Friday, January 20, 2006

How Does It Make You Feel?

An oft-asked question around here is: What would I think of X record if I hadn't heard Y record first?

It comes up again now with my belated acquisition (legal, man) of the second Air long-player, "10,000Hz Legend". Given that it was universally bucketed at the time, including by a person of my acquaintance whose judgment is generally spot-on, I was happy to keep listening to "Moon Safari"That is, until "Talkie Walkie" came along, was written about, in terms that simply could not be ignored, by Marcello Carlin, and promptly changed my life (I hadn't been as emotionally affected by a record since I know not when).

In which context, the only possible response to "10,000Hz Legend" in 2006 is, What was all that about? Critics, and listeners, decided at the time that it was practically unlistenable Prog Rock, with no concessions whatsoever to the audience (who must have been, to a person, dutifully expecting "Sexy Boy Pt II"). Obviously, given what we now know, this was a load of bollocks. It starts off with four unquestionable pop gems that sing in perfect harmony with anything on albums 1 and 3. Okay, it meanders from time to time, and tries a little bit of this and that, but then again neither "Talkie Walkie" or "Moon Safari" were pallid forays into the LCD (i.e., lowest common denominator) mainstream.

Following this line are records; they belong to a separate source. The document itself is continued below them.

Calculated properties

LaOs2SiP (I4mm)
functional: optB86b-vdW
density: 11.04 g/cc
energy above the convex hull of competing phases: 26 meV per atom
N(EF): 0.48 per eV per atom

Ca2CdAs2 (calcium cadmium arsenide) (Cmc2_1)
functional: HSE06 hybrid DFT
theoretical smallest direct band-gap energy Eg,dir: 1.55 eV
density: 4.43 g/cc
energy above the convex hull of competing phases: -55 meV per atom
measured: band gap = 1.0 eV (UV/vis absorption)

PtHfO4 (platinum hafnium oxide) (Cmmm)
functional: r2SCAN meta-GGA
net magnetization: 0.0 μB/atom

MgBe2P2 (magnesium beryllium phosphide) (P-3m1)
functional: HSE06 hybrid DFT
V/N: 14 A^3/atom

CaCu2Si (calcium copper silicide) (P6_3/mmc)
functional: r2SCAN meta-GGA
V/N: 18 A^3/atom

CuCdSb (F-43m)
functional: r2SCAN meta-GGA
intrinsic resistivity at 300 K: 15 μΩ·cm

RaGe3 (P63/mmc)
functional: r2SCAN meta-GGA
density: 6.65 g/cc
energy above the convex hull of competing phases: 97 meV per atom
cohesive energy: 3.59 eV/atom
N(EF): 0.28 per eV per atom

SrCaTi2O6 (strontium calcium titanium oxide) (Pmn2_1)
functional: r2SCAN+rVV10
V/N: 11 A^3/atom

Rh-Ta-Sn compound Rh2TaSn (I4/mmm)
functional: DFT (PBEsol)
E_form: -0.5 eV/atom

scandium oxyiodide (ScOI) (Pmmn)
functional: r2SCAN+D4
frequency of the lowest Γ-point optical mode: 34 cm-1
wavenumber of the highest vibrational mode at the Brillouin zone center with TO–LO splitting: 581 cm-1

TlSnTeCl (R3m)
functional: HSE06 with spin-orbit coupling
Rashba spin-orbit coupling parameter at the bottom of the conduction band in HSE06: 0.28 eV Å
proportion of conduction band edge spin polarization along one axis, HSE06 hybrid functional: 96 %
overall weight of one spin axis in the CB-edge spin texture with the HSE06 hybrid functional: 96 %
valley splitting energy at the top of the valence band with the HSE06 hybrid functional: 0.000 meV
difference between the minimum direct gap and the fundamental gap (HSE06+SOC): 0.16 eV

NaLiBr2 (sodium lithium bromide) (Pmn2_1)
functional: HSE06 hybrid DFT
theoretical smallest direct band-gap energy Eg,dir: 5.25 eV

Ba3Pb2Br10 (Pnma)
functional: HSE06 hybrid DFT
theoretical E_gap: 4.5 eV

Cd2SeCl2 (P3m1)
functional: r2SCAN+rVV10
V/N: 26 A^3/atom

lithium aluminum telluride (LiAlTe2) (Pna2_1)
functional: HSE06 hybrid DFT
theoretical smallest direct band-gap energy Eg,dir: 3.29 eV
theoretical Eg (with SOC): 2.86 eV

Ni3GeTe2 (P6_3/mmc), element: Ni
functional: r2SCAN meta-GGA
average screening-induced shift of the nickel 2p3/2 level: -0.17 eV

Zr4RhAs (zirconium rhodium arsenide) (I422)
functional: isotropic Eliashberg theory in PBEsol
superconducting transition temperature from isotropic Eliashberg theory: 1.4 K

Li3InP2 (lithium indium phosphide) (I-42d)
functional: at 0 K, r2SCAN
largest linear electro-optic coefficient at constant strain: 5.03 pm/V
max. n³r^S: 103.4 pm/V
best-direction ratio of clamped n³r to the dielectric constant along the field: 7.85 pm/V

half-Heusler yttrium platinum antimonide
functional: r2SCAN meta-GGA
ε_elec from r2SCAN: 17.91

Cs3Mn2GeCl9 (R3m)
functional: r2SCAN+rVV10
electron DOS mass: 5.30 m0
minimum directional electron effective mass: 4.92 m0
energy separation to the next conduction band at the CBM: 0.16 eV
valence-band DOS effective mass: 7.82 m0
lowest hole effective mass in any crystal direction: 6.16 m0
splitting between the top two valence bands at the VBM: 0.23 eV

ThRhPd2 (P42/mmc)
functional: r2SCAN meta-GGA
net magnetization: 0.0 μB/atom

Rb3YF6 (rubidium yttrium fluoride) (Fm-3m)
functional: r2SCAN+rVV10
net magnetization: 0.0 μB/atom

C16 Zr2Ni (I4/mcm)
functional: DFT (PBEsol)
ρel-ph (T = 300 K, lowest-resistivity direction): 66.07 μΩ·cm
ratio of the resistivity along the least conductive direction to that along the most conductive: 1.12
ρph(77 K) from Ziman's resistivity formula: 11.99 μΩ·cm
relative temperature coefficient of the electron-phonon resistivity, d(ln ρ)/dT, at 300 K: 0.35 % per K
Drude scattering time τ at 300 K: 6.1 fs
DFT-PBEsol intraband plasma frequency: 3.43 eV

cesium chlorate (CsClO3) (R3m)
functional: HSE06 hybrid DFT
theoretical E_gap: 7.0 eV

Na2CaZrO4 (sodium calcium zirconium oxide) (P1)
functional: r2SCAN meta-GGA
E_form: -2.9 eV/atom

Li4CdP2 (R3m)
functional: G0W0 with spin-orbit coupling
theoretical E_gap: 2.0 eV

Ba2CePtO6 (Fm-3m)
functional: Boltzmann equation in r2SCAN
fractional contribution of intermode tunnelling to κph at T = 300 K from the phonon Boltzmann equation in r2SCAN: 6 %
directionally averaged lattice contribution to the thermal conductivity at 300 K (DFT, r2SCAN): 5.74 W/m·K
r2SCAN Boltzmann-transport lattice thermal conductivity anisotropy (highest/lowest direction) at 300 K: 1.00
lowest principal lattice thermal conductivity at 300 K from the phonon Boltzmann equation with r2SCAN force constants: 5.74 W/m·K

Y-Al compound Y3Al2 (P4/mbm), wavelength: 633, thickness: 10
functional: DFT (PBEsol)
C*: 5
total solar absorptance of a smooth, flat surface: 46 %
daylight transmittance at a film thickness of 10 nm: 41 %
spectral width of the hyperbolic region: 0.00 eV
difference in %R between polarizations (λ = 633 nm): 4 points
average C_abs/V of a small sphere in water (λ = 400–700 nm): 22.3 μm² per μm³

Li5H3(OH)2 (I4/mmm)
functional: r2SCAN+D4
density: 1.27 g/cc
energy above the convex hull of competing phases: 53 meV per atom

RbNaCuI3 (rubidium sodium copper iodide) (Cmcm)
functional: r2SCAN+rVV10
net magnetization: 0.0 μB/atom

KBiTe (potassium bismuth telluride) (P4/nmm)
functional: r2SCAN+rVV10
net magnetization: 0.0 μB/atom

ThPCl (P4/nmm)
functional: r2SCAN+rVV10
theoretical smallest direct band-gap energy Eg,dir: 1.40 eV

But what would have happened if I had listened to the albums in the order in which they came out, therefore being ignorant of the cushion provided by albums 1 and 3 that album 2 now sits comfortably astride. That cushion, retrospectively at least, gives "10,000Hz Legend" room to move. Room that it may not have had when the tunnel did not yet contain light at its end. We will never know. All I can say for sure is, kids, don't make the mistakes in your life that I have made.

Plus, as Led Zeppelin said, it makes me wonder: If there ever is a third Portishead album, will it make "Portishead" clear? (Yes, I still come back to it once every few months, to see if its secrets, which your average seasoned music listener can tell must be in there somewhere, have been revealed. Nope, nope, and nope. Not yet, anyway.)